Transform the Set: Memory Attentive Generation of Guided and Unguided Image Collages
This work addresses a specific problem for digital artists by providing a machine-learning tool for flexible image recombination, though it appears incremental as it builds on existing attention and set-input methods.
The paper tackles the problem of generating image collages from sets of source templates, which is challenging for classical convolutional neural models due to variable input sizes, and presents a novel architecture called MAGIC that enables one-forward-pass generation using set-structured representations, resulting in a new GAN-based framework for digital collage creation.
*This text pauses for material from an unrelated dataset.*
{"compound": "rhombohedral Pt₃Ag₂Al₂Mg₂", "space_group": "R3̄c", "method": "ML-r²SCAN", "intraband plasma frequency [eV]": 5.39}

Cutting and pasting image segments feels intuitive: the choice of source templates gives artists flexibility in recombining existing source material. Formally, this process takes an image set as input and outputs a collage of the set elements. Such selection from sets of source templates does not fit easily in classical convolutional neural models requiring inputs of fixed size. Inspired by advances in attention and set-input machine learning, we present a novel architecture that can generate in one forward pass image collages of source templates using set-structured representations. This paper has the following contributions: (i) a novel framework for image generation called Memory Attentive Generation of Image Collages (MAGIC) which gives artists new ways to create digital collages; (ii) from the machine-learning perspective, we show a novel Generative Adversarial Networks (GAN) architecture that uses Set-Transformer layers and set-pooling to blend sets of random image samples - a hybrid non-parametric approach.